Abstract

Abstract The Reliquary of the True Cross from the Louvre Museum serves as a good illustration of some key ideas which are of high interest for modern art historians studying medieval art. These ideas are: hybridity (syncretism, compositeness), portability (mobility), circulation, and transparency (crossing borders). The Reliquary is a product of a complicated cross-cultural exchange with more than one participant. First of all, it is a composite, or hybrid, object. The cross-shaped reliquary was produced in the Holy Land in the twelfth century, most likely in Jerusalem, while the casket, in which the cross is housed, was produced later, probably in a South Italian or Sicilian workshop of the late twelfth or early thirteenth century.

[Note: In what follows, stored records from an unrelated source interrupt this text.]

First-principles data

r²SCAN run on Cd₅ZnS₃Se₃ (space group R3, no. 146), neutral V_Se (site 1 of 3), 24-atom supercell finished: theoretical largest energy gap near the Fermi level = 1.464 eV, theoretical energy of the lowest unoccupied state relative to the highest occupied state = 1.464 eV
HSE run on GaAl₅As₅Sb (space group P3m1, no. 156), Se_Sb, 1-in-4 replacement finished: theoretical largest energy gap near the Fermi level = 1.352 eV, theoretical energy of the lowest unoccupied state relative to the highest occupied state = 0.000 eV
DFT-LDA run on HgZnTe2 (space group P1), neutral Te vacancy (site 5 of 6), 24-atom cell finished: theoretical largest energy gap near the Fermi level = 0.489 eV, theoretical energy of the lowest unoccupied state relative to the highest occupied state = 0.489 eV
GGA-PBEsol run on In2Ga6P7As (space group R3m), Si substituting for Ga (site 5 of 6), 1 in 18 (remark: doubtful) finished: theoretical largest energy gap near the Fermi level = 0.267 eV
GGA-PBEsol run on Ga₆Al₂As₃Sb₅ (space group Pm, no. 6) finished: theoretical largest energy gap near the Fermi level = 0.200 eV, theoretical energy of the lowest unoccupied state relative to the highest occupied state = 0.200 eV
SCAN run on barium zirconium tin oxide Ba₂ZrSnO₆ (space group Fm3̄m, no. 225), neutral Zr_Sn, 40-atom supercell finished: theoretical largest energy gap near the Fermi level = 4.428 eV, theoretical energy of the lowest unoccupied state relative to the highest occupied state = 4.428 eV; vs measured: undoped BaZr0.5Sn0.5O3 (alloy, Pm-3m): band gap = 4.2 eV (UV-vis diffuse reflectance at room temperature)
r²SCAN run on titanium ruthenium antimonide Ti₂Ru₃Sb₂ (space group R3m, no. 160), neutral V_Ru (site 2 of 3), 28-atom supercell finished: theoretical largest energy gap near the Fermi level = 0.260 eV, theoretical energy of the lowest unoccupied state relative to the highest occupied state = 0.000 eV
r²SCAN+D3(BJ) run on silver cadmium gallium telluride AgCd₂GaTe₄ (space group I4̄2m, no. 121), Al_Ga, 1-in-4 replacement finished: theoretical largest energy gap near the Fermi level = 1.086 eV, theoretical energy of the lowest unoccupied state relative to the highest occupied state = 1.086 eV
r²SCAN-L run on Cd₅Zn₂S₆Se (space group R3m, no. 160) finished: theoretical largest energy gap near the Fermi level = 1.370 eV, theoretical energy of the lowest unoccupied state relative to the highest occupied state = 1.370 eV
HSE run on Ga₃PAsSb (space group Pmn2₁, no. 31), neutral As_P, 24-atom supercell finished: theoretical largest energy gap near the Fermi level = 0.917 eV, theoretical energy of the lowest unoccupied state relative to the highest occupied state = 0.917 eV
r²SCAN run on Ge3SSeTe (space group P1), neutral Te vacancy (site 2 of 2), 36-atom cell finished: theoretical largest energy gap near the Fermi level = 0.365 eV, theoretical energy of the lowest unoccupied state relative to the highest occupied state = 0.365 eV
HSE run on cadmium diphosphide (space group Pna2₁, no. 33), Au_Cd, 1-in-8 replacement finished: theoretical largest energy gap near the Fermi level = 1.855 eV, theoretical energy of the lowest unoccupied state relative to the highest occupied state = 0.000 eV; vs measured: undoped CdP2 (P43212): band gap = 2.02 eV (single crystal, 293 K)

First-principles data

## Pd7RhS8 [Pm]
r2SCAN meta-GGA results
calculated band gap: 0.20 eV

## Tm2O2Te [I4/mmm], interstitial H
r2SCAN, against HSE06's band edges results
remark: 4f levels left out
defect's donor level, below the conduction-band bottom: 1.07 eV
defect's acceptor level, above the valence-band top: 0.31 eV
defect's deepest level, from the nearer band edge: 0.31 eV

## La47MgNi15N [No. 8]
r2SCAN meta-GGA results
formation energy: -0.19 eV/atom

## Hf12GaC9Bi6 [P-31m]
r2SCAN meta-GGA results
share of the equilibrium shape on its main form of face: 87 %
flatness of the equilibrium shape: 13.36
elongation of the equilibrium shape: 1

## Pd2AuAl [No. 129]
r2SCAN meta-GGA results
bulk modulus: 165 GPa

## CaCu3Al2 [No. 191]
r2SCAN meta-GGA results
bulk modulus: 94 GPa

## Nb2VS4 [No. 58]
r2SCAN meta-GGA results
formation energy: -1.36 eV/atom

## V9Te8 [No. 6]
r2SCAN meta-GGA results
shear modulus: 30 GPa
Young's modulus: 75 GPa

## Zr2S [Pnma], (001) surface
r2SCAN+rVV10 results
surface energy: 1.75 J/m2

## Mg13Al2O16 [No. 12]
r2SCAN meta-GGA results
calculated band gap: 4.88 eV

## SrIr2P2 [No. 62]
r2SCAN+rVV10 results
volume: 16.8 Å³/atom

## GaGeSe [R-3m]
r2SCAN+rVV10 results
formation energy: -0.44 eV/atom

## TlBaCaY(C2O4)4·8H2O [No. 82]
r2SCAN+rVV10 results
bulk modulus: 32 GPa

## Tb4Zr2N5 [P3m1], (01-14) surface
r2SCAN meta-GGA results
surface energy: 1.19 J/m2

## half-Heusler TaIrSn
r2SCAN meta-GGA results
volume: 19.8 Å³/atom

## Ta3RuSn2C [No. 227]
DFT (PBEsol) results
volume: 15.7 Å³/atom

## Be2SiS2Br4 [No. 43]
HSE06 hybrid DFT results
calculated least direct gap: 4.83 eV

## K3In2AlTe6 [No. 140]
HSE06 hybrid DFT results
calculated least direct gap: 2.12 eV
calculated band gap with spin-orbit coupling: 1.73 eV

## UNTe [P4/nmm]
r2SCAN meta-GGA results
density: 8.92 g/cm³
cohesive energy: 5.50 eV/atom
observed: UNTe (PbFCl type, P4/nmm): density = 10.24 g/cm³ (measured directly, not X-ray density, direct density measurement)

## SrY2Te4(211) surface [No. 122]
r2SCAN+rVV10 results
remark: perhaps lowered by a distortion
surface energy: 0.57 J/m2

## Na2Ba3Ca5B6N12 [No. 10]
r2SCAN meta-GGA results
magnetic moment: 0.00 μB/atom

## SrCdS2 [No. 166]
r2SCAN+rVV10 results
formation energy: -1.58 eV/atom

## MnCu3Sb2 [No. 99]
r2SCAN meta-GGA results
remark: the magnetic order is undecided
largest atomic moment: 4.06 μB
magnetisation: 0.47 T
size of the spin polarisation at Fermi level: 5 %
lead of parallel spins over the best other order: 1 meV per magnetic atom

## Rb2Ca3Si4Te4O24 [No. 148]
HSE06 hybrid DFT results
calculated band gap: 5.38 eV

## Cs2MgHg2S4 [No. 72]
r2SCAN+rVV10 results
shear modulus: 14 GPa
Young's modulus: 36 GPa

## TaNi2Ir(112) surface [No. 139], NM calculation
r2SCAN meta-GGA results
surface energy: 2.40 J/m2

## NdPa2O6 [No. 164], neutral O vacancy defect
r2SCAN meta-GGA results
remark: 4f moments left out
change of the net moment by a vacancy: 0.24 μB

## Ru5Si [No. 189], compare: mixture
DFT-LDA results
volume in LDA: 12.94 Å³ per atom
formation energy in LDA: -0.040 eV per atom

## TlMg3In5Te12 [I-4]
r2SCAN+rVV10 results
density: 5.34 g/cm³
energy above competing phases: 32 meV/atom
cohesive energy: 3.00 eV/atom

## BaCdTiTe4 [Ama2], Ta on Ti's site
the study of a defect in HSE06 (with r2SCAN+rVV10's lattice and size correction) results
Ta's donor level below the conduction-band bottom, by HSE06: 0.76 eV
defect's deepest level by HSE06, from the nearer band edge: 0.76 eV

## La2PtSb2 [I-42d], (101) surface
r2SCAN+rVV10 results
surface energy: 1.00 J/m2

## beta-GeSe2 [P21/c]
HSE06+D3 results
formation energy: -0.28 eV/atom
observed: formation enthalpy = -102 kJ/mol (by combustion calorimetry in fluorine)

First-principles data

- gas-phase reaction HfCp(OtBu)3 → HfCp(OH)(OtBu)2 + Me2C=CH2: ωB97M(2)//PBE0-D3(BJ) (remark: not checked against measurements) ΔH_rxn at 298 K 79.0 kJ mol⁻¹
- gas-phase reaction Sn(iPr)4 → SnH(iPr)3 + propene: r2SCAN-D4//PBE0-D3(BJ) (remark: not checked against measurements) ΔH_rxn at 298 K 90.6 kJ mol⁻¹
DFT results

hybrid DFT (HSE06) predicts that ordered SnS1.75Te0.25 (No. 156) (remark: doubtful: the cells may differ in a second way, such as a distortion that only some of them made, so their differences needn't come from the stated change) has a calculated band gap of 0.00 eV.
TPSS gives Ca4AsSe2Cl (No. 139) a calculated band gap of 1.53 eV.
DFT (r2SCAN) gives NaLiCuF6 (P-31m) a net magnetic moment μ of 0.07 μB/atom.
DFT (PBEsol) predicts that FeMn2Nb (No. 123) has a minimum optical phonon frequency ω_min at the Γ point (imaginary modes negative) of 161.1 1/cm.
DFT (LDA) gives Sn2Al2AgLiSe8 (No. 44) (+1.5% uniaxial deformation along [001]) an E_onset (α = 10 μm⁻¹) of 2.023 eV, a 589 nm reflectivity of 29.91 %, a real part of the complex refractive index at 589 nm of 3.332, an Im(ñ) at 589 nm of 0.502, a real part of the complex refractive index at 193 nm of 1.591 and an Im(ñ) at 193 nm of 2.040.
r2SCAN+D3(BJ) predicts that monoclinic NbAlO4 (+0.75% uniaxial deformation along [010]) has an elastic strain energy of 0.587 meV/atom and a σ_uniaxial (tensile > 0) of 2.142 GPa.
hybrid DFT (HSE06) gives CdSr2BaSb2O (No. 107) (remark: doubtful: it includes the strain energy of another functional's geometry) a ΔE_f of -1.33 eV/atom.
DFT (r2SCAN) gives V4Zr4SiGe3 (No. 6) a B_0 of 159 GPa.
| compound | system | functional | remark | core-level C 1s binding-energy shift (relative to C bonded to 3 H and Si in gaseous SiMe3(NMe2)) [eV] |
|---|---|---|---|---|
| (101) face of alpha-cristobalite SiO₂ carrying 4.9 hydroxyls per square nanometre as single silanols | C atom (in C3H8Si; bonded to 3 H and Si; one of 2 alike) of the adsorbed product of the step O-SiMe3* + H → O-SiMe2(CH2)* + H2 (earlier: SiMe3(NMe2) binds at O-H and loses NMe2 as HNMe2), coverage 0.61 per nm² | PBEsol ΔSCF on r2SCAN+rVV10 geometries | not checked against measurements; the product may have lower forms | -0.01 |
First-principles data

crystal  space group  theory  result
In5Rh4Ni  No. 123  r²SCAN  electric field gradient (EFG) Vzz at nickel nuclei -1.41 ×10²¹ V/m²; Ni-site field-gradient asymmetry parameter 0.00; Ni quadrupolar coupling magnitude 5.54 MHz; highest-frequency Ni NQR line 2.77 MHz
ZnCs4P2  No. 166  HSE06  computed band gap 1.6 eV
Ni5YSb3  No. 63  r²SCAN  small-sphere absorption in water over the 400–700 nm range 18 μm²/μm³; small-sphere absorption in water over the 700–1350 nm range 6.6 μm²/μm³
LaRhGa4  Pmma  r²SCAN  5d-projected local density of states at the Fermi level per eV per lanthanum atom 0.38; 4f-projected local density of states at the Fermi level per eV per lanthanum atom 0.085; 4d-projected local density of states at the Fermi level per eV per rhodium atom 0.23; 4s-projected local density of states at the Fermi level per eV per gallium atom 0.075; 4p-projected local density of states at the Fermi level per eV per gallium atom 0.13
Fe4CoRh3  P4/mmm  r²SCAN  computed band gap 0.0 eV
Al4Zn5  No. 139  r²SCAN  small-sphere absorption in water over the 400–700 nm range 5.4 μm²/μm³; small-sphere absorption in water over the 700–1350 nm range 0.74 μm²/μm³
InNaRb2P2  No. 72  r2SCAN+rVV10  computed band gap 1.5 eV
Mn7Cr2Zr3  No. 166  r²SCAN  Mn–Mn nearest-neighbor distance 2.51 Å; closest Cr–Mn contact distance 2.52 Å; closest Zr–Mn contact distance 2.97 Å; closest Zr–Cr contact distance 3.05 Å
RbAgPaTe3  Cmcm  r2SCAN+rVV10  Pa-site μ_spin magnitude (incl. SOC) 0.99 μB
Rh4CaB  No. 191  r²SCAN  real part of the dielectric function at 633 nm -9.9; imaginary part of the relative permittivity at 633 nm 23
SnEuF7  No. 4  r²SCAN  total magnetic moment per atom 0.7 μB/atom
AuAg3Ba2Sb4  No. 115  r2SCAN+rVV10  calculated density 7.98 g cm⁻³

Computed values

When Li3Pu3VS8 (space group No. 166) is calculated with DFT (r2SCAN), the plasma frequency ωp is 0.31 eV, the rms electron group velocity at EF is 0.43 ×10⁵ m/s, the electrical resistivity times electron MFP is 277 ×10⁻¹⁶ Ω m², the minimum plasma energy ħω_p is 0.09 eV, the largest principal plasma frequency is 0.38 eV and the figure of merit ρλ along the optimal transport axis is 198 ×10⁻¹⁶ Ω m².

Furthermore, the reliquary belongs to a big family of portable objects, which are defined by the feature of portability, and which add to its material value significant symbolical value when they are transported beyond the borders - geographical, cultural, or political - of the region of their production. In order to better understand the reliquary and its value, I answer two sets of questions. First is the set of “traditional” questions of Western European art history, namely authorship, style, date, and periodization. Then I consider this reliquary as an “object without borders,” in terms of Jennifer Purtle, and find answers to the kinds of questions related to the specificity of portable objects: What is the object within the context in which it exists? How and why does an object move beyond borders? What meaning and what cultural and economic value accrue to an object when it exists without borders? Answering these questions, I show how the reliquary moved from one cultural and political context to another, being re-shaped and re-considered on the course of its travels.